Our tribute to Italy—and to Anthony Bourdain
As we’re all still staggered by the loss, we are grateful that we have the last book in our series to offer as a humble tribute.
It is such strange timing that today is the publication day for the last book in our series with Anthony Bourdain. But it’s also serendipitous. Our relationship with Tony began with Matt Goulding’s writing. In fact, it began with two words—Dear Tony—that kicked off an email Matt wrote Tony from Japan with the aid of a certain amount of liquid courage. That email started a remarkable relationship that was, from the beginning until this devastating week, entirely driven by Tony’s unrelenting enthusiasm for the kind of storytelling we all loved.
He didn’t teach us to be empathetic, or to seek out the rich vein of stories that always lies within the lives of others. But he taught us to trust our instincts to try to do so. “The world needs Roads & Kingdoms,” he would say, and I never quite believed him. But I’m beginning to understand what he meant. The world sure as shit doesn’t need us as individuals. And he didn’t seem like he wanted the world to need him—ask him something as pedestrian as which country he loved to visit most, and he would give a sharply telling answer, usually about a place where he could be anonymous, even at his height, even with that famous face. But I think he meant that the world needs people like him, like his production partners at ZPZ, and like our brilliant, heartbroken team at Roads & Kingdoms—Anup Kaphle, Cengiz Yar, Shivani Mehta, Alexa van Sickle, Chris Rhee, Michael Snyder, Tyler Elmore, Kate Kunath, Danielle Renwick, Tafi Mukunyadzi—to tell the kind of stories that might otherwise go untold.
I am hesitant to say more about Tony because he was at heart a very private person, and this week has been so disastrously public. But in the four years of public and private moments he shared with Matt and me and our R&K partner Doug Hughmanick, he always pushed us, in word and by example, to be better, less compromising, less conventional, more grateful, more generous.

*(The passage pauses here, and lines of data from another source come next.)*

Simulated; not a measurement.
{"formula": "AuIn", "space_group": "Pnma", "property": "orbital make-up of the electronic states", "method": {"name": "r²SCAN, with Löwdin's projections of the states", "program": "our DFT code", "known_error": "In our tests on 61 crystals, our DFT code and VASP agreed within 0.05 eV on a centre and 1 point on a share nine times in ten, but another choice of orbitals often changes a share by 10 to 60% of itself, and typically moves a centre by 0.1 eV, or by 0.3 for an early metal's d and 0.7 for a metal's p."}, "notes": ["Our DFT code projects the states on free atoms' orbitals, made orthogonal by Löwdin's method, and our own script averages over energy, so counts and shares are approximate.", "A shell's centre is the mean energy of the middle 80% of its filled states, over all its element's atoms, and its marks are the means around their 10% and 90% points. Its count includes its share of the bonds, so a formally empty shell has one too.", "Energies are from the Fermi level, and states are counted down to −12 eV, or −17 for In 5s and In 5p. A shell may have gaps between its marks, so its centre is a mean and needn't be a level. Weight in a distant band can pull a mark far out, and the centre too.", "Densities of states are of both spins, and are converged to about 5%, except beside narrow peaks and in dips. Those at the Fermi level are averaged over about 0.1 eV, so beside a steep edge they take in its tail.", "The rest of the states lies in shells that aren't named, such as most elements' outer s, or in no orbital, as between the atoms. Most metals' empty p shells aren't projected on, so their neighbours' counts and shares take in part of that weight.", "These states are calculated without spin–orbit coupling, which would split Au 5d and In 5p."], "values": {"filled_shells": {"Au 5d": {"electrons_per_atom": 9.6, "centre_eV": -5.05, "lower_mark_eV": -6.3, "upper_mark_eV": -3.8}, "In 5s": {"electrons_per_atom": 1.3, "centre_eV": -5.47, "lower_mark_eV": -8.7, "upper_mark_eV": -1.1}, "In 5p": {"electrons_per_atom": 2.0, "centre_eV": -3.86, "lower_mark_eV": -7.8, "upper_mark_eV": -0.6}}, "states_at_the_fermi_level_per_eV_per_atom": 0.28, "mean_states_per_eV_per_atom_in_ranges_from_the_fermi_level": {"−1.5 to 0 eV": 0.32, "−0.3 to 0 eV": 0.29, "0 to 0.3 eV": 0.3, "0 to 1.5 eV": 0.33}, "shares_at_the_fermi_level_percent": {"In 5p": 50, "In 5s": 20, "Au 5d": 11, "the rest": 19}, "states_at_the_fermi_level_per_eV_per_atom_of_its_element": {"Au 5d": 0.061, "In 5s": 0.11, "In 5p": 0.28}}, "structure": {"cell": {"a": 6.933, "b": 3.937, "c": 6.23}, "sites": [["Au", "4c", 0.0188, 0.25, 0.1751], ["In", "4c", 0.182, 0.25, 0.5922]], "relaxed_in": "r²SCAN", "starting_structure": "a calculated one from the Alexandria database"}, "ground_state": {"method": "r²SCAN", "program": "our DFT code", "energy_above_hull_meV_per_atom": 16, "magnetic_order": "none"}, "notes_on_the_results": {"notes": ["Within 1.5 eV of the Fermi level the density of states, per eV and atom and averaged over about 0.1 eV, is highest (0.39) at the upper end of that range. Within 1.5 eV of the Fermi level it is lowest (0.27) at −0.80 eV.", "The remaining notes are on the crystal's structure and ground state.", "The crystal lies 16 meV per atom above another structure of this formula, one from our own calculations in space group Cmcm."]}, "run_times": {"this_property": ["Our DFT code, r²SCAN single point with density of states (8 atoms, 270 k-points, 1,870-point k-mesh for the density of states): 18 s on 16 vCPUs (AMD EPYC)."]}}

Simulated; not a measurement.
{"formula": "CaBi2Ta2O9", "space_group": "Cmc2_1", "property": "elastic stiffness", "method": {"name": "r²SCAN, from the stresses under strains of about 1% with the atoms relaxed, at 0 K", "program": "dft", "known_error": "In our tests of r²SCAN on semiconductors and insulators without moments, the bulk modulus was typically 6% from the measured one (167 crystals), and the shear modulus 4%, mostly too high (57)."}, "notes": ["The constants are the independent ones, in Voigt's notation, with x along a and y in the plane of a and b.", "The first three moduli are a polycrystal's, as Hill's means of Reuss's and Voigt's bounds, and they give the sound speeds and the Debye temperature. The hydrostatic bulk modulus is a single crystal's, in the limit of zero pressure. The minimum conductivity is Cahill's estimate of what vibrations alone would carry in the same solid fully disordered, at high temperature, and isn't the crystal's.", "An elastically stable crystal can still have unstable vibrations.", "The values leave out spin–orbit coupling.", "The remaining notes are on the crystal's structure and ground state.", "With spin–orbit coupling a gap in r²SCAN is usually too narrow, so it needn't be nearer the real one than the gap without."], "caution": "The crystal's structure or ground state is in some doubt; see the notes after the results.", "structure": {"cell": {"a": 25.101, "b": 5.435, "c": 5.491}, "sites": [["Ca", "4a", 0, 0.2447, 0], ["Bi", "8b", 0.1989, 0.2213, 0.0418], ["Ta", "8b", 0.0815, 0.2525, 0.4659], ["O", "4a", 0, 0.3274, 0.4297], ["O", "8b", 0.0615, 0.0371, 0.7342], ["O", "8b", 0.0858, 0.4483, 0.1515], ["O", "8b", 0.1543, 0.1722, 0.4522], ["O", "8b", 0.251, 0.484, 0.2635]], "relaxed_in": "r²SCAN", "starting_structure": "a measured one from the Crystallography Open Database"}, "values": {"bulk_modulus_GPa": 83.0, "shear_modulus_GPa": 67.3, "young_modulus_GPa": 159, "poisson_ratio": 0.18, "elastically_stable": true, "elastic_constants_GPa": {"C11": 139, "C12": 48.3, "C13": 24.5, "C22": 208, "C23": 41.2, "C33": 187, "C44": 78.1, "C55": 50.5, "C66": 74.2}, "density_g_per_cm3": 8.55, "hydrostatic_bulk_modulus_GPa": 81.3, "bulk_modulus_bounds_GPa": [81.3, 84.7], "shear_modulus_bounds_GPa": [65.9, 68.6], "universal_anisotropy_index": 0.24, "bulk_over_shear_modulus": 1.23, "young_moduli_along_x_y_z_GPa": [126, 186, 177], "linear_compressibilities_along_x_y_z_per_TPa": [5.56, 2.72, 4.02], "longitudinal_sound_speed_km_per_s": 4.49, "transverse_sound_speed_km_per_s": 2.8, "mean_sound_speed_km_per_s": 3.09, "debye_temperature_K": 388, "minimum_lattice_thermal_conductivity_W_per_m_K": 1.0}, "ground_state": {"method": "r²SCAN", "program": "dft", "energy_above_hull_meV_per_atom": 0, "magnetic_order": "none"}, "notes_on_the_results": {"notes": ["The remaining notes are on the crystal's structure and ground state.", "Learned potentials relaxed some other structures of this formula and put them higher, and DFT didn't calculate them, so one may still be lower.", "Without spin–orbit coupling, a wide gap in r²SCAN of an oxide of Bi is typically within about 10% of the measured edge of absorption."]}, "run_times": {"this_property": ["r²SCAN relaxation in a fixed cell for the elastic constants, 6 runs (28 atoms, 60 k-points): from 2.2 min (5 steps) to 9.3 min (8 steps) on 4 vCPUs (Intel Xeon), summing to 40 min.", "r²SCAN relaxation in a fixed cell for the elastic constants (28 atoms, 60 k-points, 8 steps): 2.5 min on 16 vCPUs (Intel Xeon).", "Together these used 3.3 vCPU-hours."]}}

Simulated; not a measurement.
{"formula": "KEu(CO3)2", "space_group": "C2/c", "property": "Mössbauer parameters", "of": {"nucleus": "151Eu"}, "method": {"name": "r²SCAN", "program": "dft", "known_error": "In our tests its isomer shifts missed 26 measured ones by 1.3 mm/s on average, of a range of 14."}, "notes": ["The parameters are for atoms at rest. Velocities are for the γ ray of 21.54 keV. The coupling is eQVzz, for the ground level's tabulated quadrupole moment Q of +903 mb (Stone, IAEA, INDC(NDS)-0833, 2021).", "The isomer shift is against EuF₃, from the density at the nucleus by a straight line that is fitted to the measured shifts of 26 sites. It spreads the shifts of Eu(II) about half as widely again as they are measured. For Eu(III) it has held only in oxides and a fluoride. Beside Cl and Br, r²SCAN left that ion partly divalent, and its shift 4 mm/s too low. We haven't compared this nucleus's calculated couplings with measured ones.", "Spin–orbit coupling is left out, which can move the gradients at and beside Eu. In our tests it moved some heavy elements' by next to nothing, and Bi's in Bi₂Se₃ by over half.", "The gradients are those of the magnetic state, whose order, uneven filling of the orbitals or slight distortion can give a site a gradient or an asymmetry that the structure's symmetry forbids.", "The remaining notes are on the crystal's structure and ground state.", "r²SCAN puts Eu's filled 4f levels too high, which narrows the gap of a compound of divalent Eu or closes it, and its volume can be 5% too small. It also binds trivalent Eu too weakly, by about 0.6 eV for each Eu atom beyond its usual error, in our test against measurement.", "Beside the open 4f shell of trivalent Ce, Eu or Yb, the gap in r²SCAN usually opens at the 4f levels, and was 4 to 8 times too narrow in our tests on five oxides.", "r²SCAN can choose the wrong magnetic order, or give one to a crystal that really has none."], "caution": "The crystal's structure or ground state is in some doubt; see the notes after the results.", "structure": {"cell": {"a": 8.579, "b": 9.697, "c": 6.961, "beta": 111.19}, "sites": [["K", "4e", 0, 0.1301, 0.25], ["Eu", "4e", 0, 0.5981, 0.25], ["C", "8f", 0.2372, 0.3825, 0.2656], ["O", "8f", 0.0915, 0.3867, 0.1156], ["O", "8f", 0.1707, 0.223, 0.7079], ["O", "8f", 0.2234, 0.0131, 0.6141]], "relaxed_in": "r²SCAN", "starting_structure": "a calculated one from the Alexandria database"}, "values": {"sites": {"Eu": {"isomer_shift_mm_per_s": -0.1, "quadrupole_coupling_mm_per_s": null}}}, "ground_state": {"method": "r²SCAN", "program": "dft", "energy_above_hull_meV_per_atom": 0, "magnetic_order": "ferromagnetic"}, "notes_on_the_results": {"notes": ["At Eu the calculation gives a quadrupole coupling eQVzz of +6.78 mm/s, from Vzz = +5.40 at 60° to its shortest bond (to O) and η = 0.23, with Vzz in 10²¹ V/m².", "No quadrupole coupling is given as a value, since the f shell isn't half full, and this calculation can't be relied on for which of its orbitals are filled.", "No hyperfine field is given, since in our tests at Eu and Gd its contact part was 3 to 8 times the whole measured field.", "The remaining notes are on the crystal's structure and ground state.", "Its Eu has a moment of about 6 μB, which marks it as trivalent, or nearly so. The real trivalent ion has no moment in its ground state, since its orbital moment, which is left out here, cancels its spin. r²SCAN also puts its one empty majority-spin 4f level at or just above the Fermi level, which closes any real gap or makes it far too narrow."]}, "run_times": {"this_property": ["r²SCAN single point with electric field gradients (20 atoms, 192 k-points, spin-polarised): 61 s on 16 vCPUs (Intel Xeon)."]}}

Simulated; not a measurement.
{"formula": "Y8MnIn3", "space_group": "P6_3mc", "property": "magnetic ground state among collinear orders", "method": {"name": "r²SCAN", "program": "dft", "known_error": "On metals of V to Ni other than oxides and halides in our tests, it told rightly whether a magnet has a net moment or is an antiferromagnet in 82 of 96, made strong magnets' net moments 14% too large on average, and gave moments to 13 of 22 that have no magnetic order. Its competing phases and elements may have used any of our builds. Put on one zero, their energies agreed within 0.13 meV per atom in nine of ten, but about one magnetic run in fifty ended in another state."}, "notes": ["The moments are spins alone, and a site's is that within a sphere whose radius is about 0.4 of its atom's shortest bond.", "A label such as Y1 counts that element's sites, in the structure's order.", "Moments that are too large can reverse the polarisation's sign, as they do in iron.", "In our tests r²SCAN made most magnetic metals' net moments too large, a few by over half. A weak moment can be several times too large, and even a large one may not be real."], "caution": "Some of these results are doubtful; see the notes after them.", "values": {"magnetic_order": "ferromagnetic", "kind_of_order_is_decided_in_this_method": true, "net_moment_μB_per_formula_unit": 2.08, "magnetisation_T": 0.072, "site_moments_μB": {"Y1": -0.21, "Y3": -0.14, "Y4": -0.13, "Mn": 4.01, "In": 0.04}, "spin_polarisation_at_fermi_level_percent": -78, "list_of_orders": [{"order": "parallel spins", "energy_meV_per_magnetic_atom": 0}, {"order": "spins opposed in none of the Mn–Mn pairs at 6.95 Å and 2/3 at 7.04 Å", "energy_meV_per_magnetic_atom": 26}, {"order": "spins opposed in none of the Mn–Mn pairs at 6.95 Å and 1/3 at 7.04 Å", "energy_meV_per_magnetic_atom": 28}, {"order": "spins opposed in none of the Mn–Mn pairs at 6.95 Å and all at 7.04 Å", "energy_meV_per_magnetic_atom": 47}, {"order": "spins opposed in all of the Mn–Mn pairs at 6.95 Å and half at 7.04 Å", "energy_meV_per_magnetic_atom": 52}]}, "structure": {"cell": {"a": 10.604, "c": 6.952}, "sites": [["Y", "2a", 0, 0, 0], ["Y", "2b", "1/3", "2/3", 0.128], ["Y", "6c", 0.1699, 0.8301, 0.7731], ["Y", "6c", 0.4733, 0.5267, 0.4865], ["Mn", "2b", "1/3", "2/3", 0.7047], ["In", "6c", 0.165, 0.835, 0.2448]], "relaxed_in": "r²SCAN", "starting_structure": "a guess, made by putting other elements into another crystal's structure, and relaxing or resizing it with learned potentials"}, "ground_state": {"method": "r²SCAN", "program": "dft", "energy_above_hull_meV_per_atom": 1}, "notes_on_the_results": {"notes": ["By their coarse meshes of k-points, the list's energies can be several meV off.", "The polarisation is averaged over about 0.1 eV, and is negative since it favours the minority spin.", "This is the lowest state found from five collinear starts. The list's distances and energies, per Mn, are from rougher runs with fewer k-points, on the structure relaxed from parallel spins. With the full k-points, and relaxed only where that promised a gain, the best other state lies 25 meV per Mn higher."]}}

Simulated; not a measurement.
{"formula": "MgRh4Zn2In", "space_group": "P4/mmm", "property": "plasma frequency and Fermi velocity", "method": {"name": "r²SCAN", "program": "The DFT code and BoltzTraP2 26.3.1", "known_error": "In our tests on 28 metals, its plasma frequencies missed the measured ones by 13% in the median and were mostly too high, most of all in the magnets Fe and FeSn, at 1.7 and 2.6 times the measured."}, "notes": ["BoltzTraP2 interpolated the bands from 2783 irreducible k-points. The sums over the Fermi surface are at 300 K, without spin–orbit coupling. The plasma frequency is Drude's, unscreened. All electrons are taken to have one mean free path λ, which isn't calculated. Correlations that make electrons heavier are left out."], "structure": {"cell": {"a": 4.337, "c": 6.138}, "sites": [["Mg", "1a", 0, 0, 0], ["Rh", "4i", 0, 0.5, 0.2455], ["Zn", "1b", 0, 0, 0.5], ["Zn", "1c", 0.5, 0.5, 0], ["In", "1d", 0.5, 0.5, 0.5]], "relaxed_in": "r²SCAN", "starting_structure": "a calculated one from the Open Quantum Materials Database"}, "values": {"plasma_frequency_eV": 6.16, "rms_fermi_velocity_1e5_m_per_s": 7.26, "resistivity_times_mean_free_path_1e-16_ohm_m2": 9.78, "lowest_plasma_frequency_eV": 6.13, "highest_plasma_frequency_eV": 6.23, "resistivity_times_mean_free_path_along_best_axis_1e-16_ohm_m2": 9.71, "resistivity_times_mean_free_path_along_worst_axis_1e-16_ohm_m2": 9.82}, "ground_state": {"method": "r²SCAN", "program": "dft", "energy_above_hull_meV_per_atom": 35, "magnetic_order": "none"}, "notes_on_the_results": {"notes": ["The plasma frequency is 6.13 eV in the ab plane and 6.23 along c, with a root mean square of 6.16. On their own k-mesh, these sums have 0.40 states per eV and atom at the Fermi level.", "The resistivity times λ is 9.82 × 10⁻¹⁶ Ω m² in the ab plane and 9.71 along c, with a harmonic mean of 9.78."]}, "run_times": {"this_property": ["r²SCAN single point with band energies, 2 runs (8 atoms, 392 k-points): 15 s (bands at 75 k-points) and 16 s (bands at 168 k-points) on 4 vCPUs (AMD EPYC).", "r²SCAN single point with band energies, 8 runs (8 atoms, 392 k-points): from 9 s (bands at 432 k-points) to 22 s (bands at 1,391 k-points) on 16 vCPUs, summing to 1.9 min.", "BoltzTraP2, band interpolation and Boltzmann transport, 5 runs (8 atoms, 9 bands): from 12 s (168 irreducible k-points) to 77 s (2,783 irreducible k-points) on 4 vCPUs (AMD EPYC), summing to 2.3 min.", "Together these used 41 vCPU-minutes."]}}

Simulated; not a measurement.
{"formula": "Mn2ScO5", "space_group": "Pbam", "property": "Bader charges", "method": {"name": "r²SCAN+U (U = 1.7 eV on Mn), with Bader's analysis of the density", "program": "our DFT code", "known_error": "In our tests on over 100 crystals, our DFT code's and VASP's mean charges of an element differed by 0.01 e in the median, and by about 0.3 e at most, in perchlorates, where our DFT code's match a calculation with all the electrons."}, "notes": ["Sites are numbered by element in the order of the structure's list, and are given only where an element's atoms differ by 0.05 e or more.", "A Bader charge is not an oxidation state: in a salt it's usually smaller, and in an alloy it also counts how the atoms share the space.", "Our own script averages the atoms' charges, and gives any maximum of the density on a bond between two like atoms of a non-metal or metalloid to those atoms.", "The remaining notes are on the crystal's structure and ground state.", "In our tests on oxides, the gap in r²SCAN with a U missed measured ones by 0.5 eV on average, and was about as often too wide as too narrow.", "r²SCAN+U can choose the wrong magnetic order, or give one to a crystal that really has none."], "caution": "The crystal's structure or ground state is in some doubt; see the notes after the results.", "values": {"mean_charges_e": {"Mn": 1.92, "Sc": 2.15, "O": -1.2}, "charges_of_unlike_sites_e": {"Mn1": 2.0, "Mn2": 1.84, "O1": -1.28, "O2": -1.14, "O3": -1.18, "O4": -1.2}, "mean_basin_volumes_Å3": {"Mn": 7.4, "Sc": 8.8, "O": 11.6}}, "structure": {"cell": {"a": 7.17, "b": 8.123, "c": 5.606}, "sites": [["Mn", "4e", 0, 0, 0.2471], ["Mn", "4g", 0.0916, 0.3443, 0], ["Sc", "4h", 0.1459, 0.6604, 0.5], ["O", "4f", 0, 0.5, 0.2385], ["O", "4g", 0.1381, 0.9094, 0], ["O", "4h", 0.1585, 0.9273, 0.5], ["O", "8i", 0.1332, 0.1987, 0.2601]], "relaxed_in": "r²SCAN+U (U = 1.7 eV on Mn)", "starting_structure": "a calculated one from the Materials Project"}, "ground_state": {"method": "r²SCAN+U", "program": "our DFT code", "energy_above_hull_meV_per_atom": 8, "magnetic_order": "antiferromagnetic"}, "notes_on_the_results": {"notes": ["The remaining notes are on the crystal's structure and ground state.", "Learned potentials relaxed some other structures of this formula and put them higher, and DFT didn't calculate them, so one may still be lower."]}, "run_times": {"this_property": ["Our DFT code, r²SCAN+U single point with Bader charges (32 atoms, 120 k-points, spin-polarised): 62 s on 16 vCPUs (AMD EPYC)."]}}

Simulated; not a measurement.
{"formula": "RbBiBe2F8", "space_group": "R32", "property": "orbital make-up of the electronic states", "method": {"name": "r²SCAN, with Löwdin's projections of the states", "program": "our DFT code", "known_error": "In our tests on 61 crystals, our DFT code and VASP agreed within 0.05 eV on a centre and 1 point on a share nine times in ten, but another choice of orbitals often changes a share by 10 to 60% of itself, and typically moves a centre by 0.1 eV, or by 0.3 for an early metal's d and 0.7 for a metal's p."}, "notes": ["Our DFT code projects the states on free atoms' orbitals, made orthogonal by Löwdin's method, and our own script averages over energy, so counts and shares are approximate.", "A shell's centre is the mean energy of the middle 80% of its filled states, over all its element's atoms, and its marks are the means around their 10% and 90% points. Its count includes its share of the bonds, so a formally empty shell has one too.", "What a shell has below the lowest energy that is counted, as in the 2s bands of N, O and F, is left out, so its count can be short.", "Energies are from the valence-band top, and states are counted down to −12 eV, or −17 for Rb 4p and Bi 6s. A shell may have gaps between its marks, so its centre is a mean and needn't be a level. Weight in a distant band can pull a mark far out, and the centre too.", "The shares of the highest filled and the lowest empty state are means over any states that are degenerate with them. Those within 0.3 eV can differ, since a flatter band nearby can outweigh that state.", "The rest of the states lies in shells that aren't named, such as most elements' outer s, or in no orbital, as between the atoms. Most metals' empty p shells aren't projected on, so their neighbours' counts and shares take in part of that weight.", "These states are calculated without spin–orbit coupling, which would split Bi 6p and Rb 4p.", "The remaining notes are on the crystal's structure and ground state.", "Without spin–orbit coupling, the gap in r²SCAN of a compound of Pb, Bi or Po can be far wider than the real one, as it is in PbTe and Bi₂Te₃.", "With spin–orbit coupling a gap in r²SCAN is usually too narrow, so it needn't be nearer the real one than the gap without."], "structure": {"cell": {"a": 4.959, "c": 25.081}, "sites": [["Rb", "3a", 0, 0, 0], ["Bi", "3b", 0, 0, 0.5], ["Be", "6c", 0, 0, 0.2478], ["F", "6c", 0, 0, 0.3065], ["F", "18f", -0.0064, 0.2901, 0.2232]], "relaxed_in": "r²SCAN", "starting_structure": "a calculated one from the Alexandria database"}, "values": {"filled_shells": {"Rb 4p": {"electrons_per_atom": 6.0, "centre_eV": -6.44, "lower_mark_eV": -6.6, "upper_mark_eV": -6.3}, "Bi 6s": {"electrons_per_atom": 1.9, "centre_eV": -6.93, "lower_mark_eV": -8.8, "upper_mark_eV": -0.1}, "Bi 6p": {"electrons_per_atom": 0.9, "centre_eV": -4.11, "lower_mark_eV": -4.8, "upper_mark_eV": -2.3}, "F 2p": {"electrons_per_atom": 5.6, "centre_eV": -2.2, "lower_mark_eV": -4.3, "upper_mark_eV": -0.5}}, "shares_within_0.3_eV_of_the_valence_band_top_percent": {"F 2p": 87, "Bi 6s": 11, "the rest": 2}, "shares_within_0.3_eV_of_the_conduction_band_bottom_percent": {"Bi 6p": 72, "F 2p": 15, "the rest": 13}, "shares_of_the_highest_filled_state_percent": {"F 2p": 85, "Bi 6s": 14, "the rest": 1}, "shares_of_the_lowest_empty_state_percent": {"Bi 6p": 71, "F 2p": 15, "the rest": 14}}, "ground_state": {"method": "r²SCAN", "program": "our DFT code", "energy_above_hull_meV_per_atom": 57, "magnetic_order": "none"}, "notes_on_the_results": {"notes": ["The highest energy at which Rb 4p holds most of the states is −6.35 eV, and the next band begins 1.50 eV above that."]}, "run_times": {"this_property": ["Our DFT code, r²SCAN single point with density of states (12 atoms, 6×6×6 k-mesh, 13×13×13 k-mesh for the density of states): 34 s on 16 vCPUs (Intel Xeon)."]}}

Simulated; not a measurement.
{"formula": "CoPt2Zn8", "space_group": "Immm", "property": "plasma frequency and Fermi velocity", "method": {"name": "r²SCAN", "program": "The DFT code and BoltzTraP2 26.3.1", "known_error": "In our tests on 28 metals, its plasma frequencies missed the measured ones by 13% in the median and were mostly too high, most of all in the magnets Fe and FeSn, at 1.7 and 2.6 times the measured."}, "notes": ["BoltzTraP2 interpolated the bands from 4172 irreducible k-points. The sums over the Fermi surface are at 300 K, without spin–orbit coupling. The plasma frequency is Drude's, unscreened. All electrons are taken to have one mean free path λ, which isn't calculated. Correlations that make electrons heavier are left out.", "These are the figures of the magnetic order that is given, and can change much with that order.", "The remaining notes are on the crystal's structure and ground state.", "r²SCAN puts the magnetic metals Cr, Fe and Co too low in energy beside many of their compounds, so one that has been made can seem unstable, most of all where that element is among its competing phases.", "r²SCAN can give a metal moments that are too large, or that the real one lacks, and can choose the wrong order."], "structure": {"cell": {"a": 4.144, "b": 6.806, "c": 10.967}, "sites": [["Co", "2a", 0, 0, 0], ["Pt", "4i", 0, 0, 0.288], ["Zn", "4h", 0, 0.19, 0.5], ["Zn", "4j", 0.5, 0, 0.1386], ["Zn", "8l", 0, 0.295, 0.1403]], "relaxed_in": "r²SCAN", "starting_structure": "a calculated one from the Alexandria database"}, "values": {"plasma_frequency_eV": 3.73, "rms_fermi_velocity_1e5_m_per_s": 4.94, "resistivity_times_mean_free_path_1e-16_ohm_m2": 19.9, "lowest_plasma_frequency_eV": 3.33, "highest_plasma_frequency_eV": 3.99, "resistivity_times_mean_free_path_along_best_axis_1e-16_ohm_m2": 18.4, "resistivity_times_mean_free_path_along_worst_axis_1e-16_ohm_m2": 22.7}, "ground_state": {"method": "r²SCAN", "program": "dft", "energy_above_hull_meV_per_atom": 42, "magnetic_order": "antiferromagnetic"}, "notes_on_the_results": {"notes": ["The plasma frequency is 3.99 eV along a, 3.83 along b and 3.33 along c, with a root mean square of 3.73. On their own k-mesh, these sums have 0.31 states per eV and atom at the Fermi level.", "The resistivity times λ is 18.4 × 10⁻¹⁶ Ω m² along a, 19.0 along b and 22.7 along c, with a harmonic mean of 19.9."]}, "run_times": {"this_property": ["r²SCAN single point with band energies, 20 runs (22 atoms, 320 k-points, spin-polarised): from 65 s (bands at 88 k-points) to 2.8 min (bands at 460 k-points) on 16 vCPUs (AMD EPYC), summing to 42 min.", "BoltzTraP2, band interpolation and Boltzmann transport, 4 runs (22 atoms, 16 bands): from 5 s (88 irreducible k-points) to 19 s (1,378 irreducible k-points) on 4 vCPUs (AMD EPYC), summing to 39 s.", "BoltzTraP2, band interpolation and Boltzmann transport (22 atoms, 16 bands, 4,172 irreducible k-points): 47 s on 32 vCPUs (AMD EPYC).", "Together these used 12 vCPU-hours."]}}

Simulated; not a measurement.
{"formula": "Y5Zr4", "space_group": "I4/mmm", "property": "a calculation that gave no result", "of": {"calculation": "the analysis of the Fermi level"}, "method": {"name": "the analysis of the Fermi level, for the crystal as relaxed in r²SCAN", "program": "dft"}, "caution": "The crystal's structure or ground state is in some doubt; see the notes after the results.", "structure": {"cell": {"a": 10.384, "c": 4.72}, "sites": [["Y", "2a", 0, 0, 0], ["Y", "8h", 0.3292, 0.3292, 0], ["Zr", "8i", 0.3522, 0, 0]], "relaxed_in": "r²SCAN", "starting_structure": "a calculated one from the Alexandria database"}, "ground_state": {"method": "r²SCAN", "program": "dft", "energy_above_hull_meV_per_atom": 147, "magnetic_order": "antiferromagnetic", "kind_of_order_is_decided_in_this_method": false}, "notes_on_the_results": {"notes": ["The DFT code has no result, since this run didn't finish.", "The remaining notes are on the crystal's structure and ground state.", "The magnetic order is undecided, since the lowest states are too close to rank with confidence. DFT often gives a metal weak moments that the real one lacks, so this one's may not be real.", "In its magnetic order, a distortion strains the crystal by up to 0.5% and shifts atoms by up to 0.02 Å, which is averaged out in the structure that is given."]}, "run_times": {"this_calculation": ["r²SCAN single point with density of states (36 atoms, 60 k-points, 315-point k-mesh for the density of states, spin-polarised): 28 min on 32 vCPUs (AMD EPYC).", "r²SCAN single point with density of states, with its SCF unconverged, 2 runs (36 atoms, 192 k-points, 315-point k-mesh for the density of states, spin-polarised): 89 min to 2.6 h each on 32 vCPUs (AMD EPYC).", "r²SCAN single point with density of states, out of memory (36 atoms, 192 k-points, 315-point k-mesh for the density of states, spin-polarised): 5 s on 32 vCPUs (AMD EPYC).", "Together these used 146 vCPU-hours."]}}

And so, as we’re all still staggered by this news, I am so grateful that we have this book to offer as a humble tribute. Kim Witherspoon and Karen Rinaldi, two legends of letters who had known and worked with Tony for decades, helped bring it to life. And Pasta Pane Vino is, I think, the highest expression of Matt’s talent for deep narrative storytelling that drew Tony to us in the first place. It’s about Italy, about the everyday heroes and the changing faces of a country and a cuisine that Tony cared for deeply. And, fittingly, the book’s introduction, a correspondence between Matt and Tony, starts with two very familiar, very precious words: Dear Tony.